I'm working on a metric-affine theory where the affine connection is independent of the metric. I've solved the general connection in terms of Levi-Civita connection of the metric plus a vector field and a constant. I want to define Christoffel tensor and change curvature from general affine Ricci to Levi-Civita Ricci. When evaluated, I get dollar indices and HeadOfTensors in the last output. The code I'm using is
<<xAct`xTensor`
<<xAct`xTras`
$PrePrint = ScreenDollarIndices;
DefManifold[M4, 4, {a, b, c, d, e, f, i, j, k, l}]

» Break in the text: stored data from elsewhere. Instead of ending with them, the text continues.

r2SCAN+U run on orthorhombic CeNb2VO8 (space group Cmmm) finished: magnetic moment = 0.2 μ_B/atom
r²SCAN run on orthorhombic Sc6Mg5Ge (space group Cmmm) finished: magnetic moment = 0.0 μ_B/atom
r²SCAN run on tetragonal CaY2Zn (space group P4/mmm) finished: magnetic moment = 0.0 μ_B/atom
r2SCAN+rVV10 run on tetragonal GdYO2Br2 (space group P4mm) finished: magnetic moment = 0.0 μ_B/atom
r²SCAN run on V6AuGa (space group C2/m) finished: magnetic moment = 0.1 μ_B/atom
r2SCAN+rVV10 run on monoclinic Rb2SrUTe4 (space group P2/m) finished: magnetic moment = 0.2 μ_B/atom
r²SCAN run on hexagonal TiMnSn (space group P6_3/mmc) finished: magnetic moment = 0.7 μ_B/atom
r²SCAN run on monoclinic TlV3S5 (space group C2/m) finished: magnetic moment = 0.2 μ_B/atom
r2SCAN+rVV10 run on orthorhombic BaEuMgTe3 (space group Cmcm) finished: magnetic moment = 1.2 μ_B/atom
r²SCAN run on tetragonal La15In4Al (space group P4/mmm) finished: magnetic moment = 0.2 μ_B/atom
r2SCAN+rVV10 run on monoclinic LiPbGdSe3 (space group C2/m) finished: magnetic moment = 0.0 μ_B/atom
r²SCAN run on orthorhombic V2Pd5Pt (space group Pbam) finished: magnetic moment = 0.0 μ_B/atom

DefCovD[Cd[-a], SymbolOfCovD -> {";", "\[Del]"}]
DefMetric[-1, g[-a, -b], Cdm,
SymbolOfCovD -> {":", "\!\(\*OverscriptBox[\(\[Del]\), \(~\)]\)"},
PrintAs -> "g"]
DefNiceConstantSymbol["c", #] & /@ Range[2]
Christoffel[Cd, Cdm][a, -b, -c]
DefTensor[v[a], M4]
DefTensor[hMet[-a, -b], M4, Symmetric[{1, 2}], PrintAs -> "h"]
AutomaticRules[v, MakeRule[{v[a]*v[-a], -1}]]
AutomaticRules[v, MakeRule[{v[a] Cdm[-b]@v[-a], 0}]]
AutomaticRules[v,
MakeRule[{v[a] Cdm[-b]@Cdm[-c]@v[-a], -Cdm[-b]@v[a]*Cdm[-c]@v[-a]}]]
hMet /: hMet[a_, b_] hMet[-a_, c_] := hMet[b, c];
hMet /: hMet[a_, b_] hMet[c_, -a_] := hMet[b, c];
hMet /: hMet[b_, a_] hMet[-a_, c_] := hMet[b, c];
hMet /: hMet[b_, a_] hMet[c_, -a_] := hMet[b, c];
hMet[a_Symbol, -b_Symbol] := delta[a, -b];
hMet[-a_Symbol, b_Symbol] := delta[-a, b];
hMet[-a_Symbol, -b_Symbol] := g[-a, -b] + c1 v[-a] v[-b];
hMet[a_Symbol, b_Symbol] := g[a, b] - c1/(1 - c1) v[a] v[b];
ChristoffelCdCdm[a_Symbol, -b_Symbol, -c_Symbol] :=
Module[{l},1/2 hMet[a,l] (Cdm[-b]@hMet[-c, -l] + Cdm[-c]@hMet[-l, -b]
- Cdm[-l]@hMet[-b, -c])]
ChangeCurvature[RicciCd[-a, -b], Cd, Cdm]
I've tried almost everything within my "limited" knowledge still couldn't solve the problem.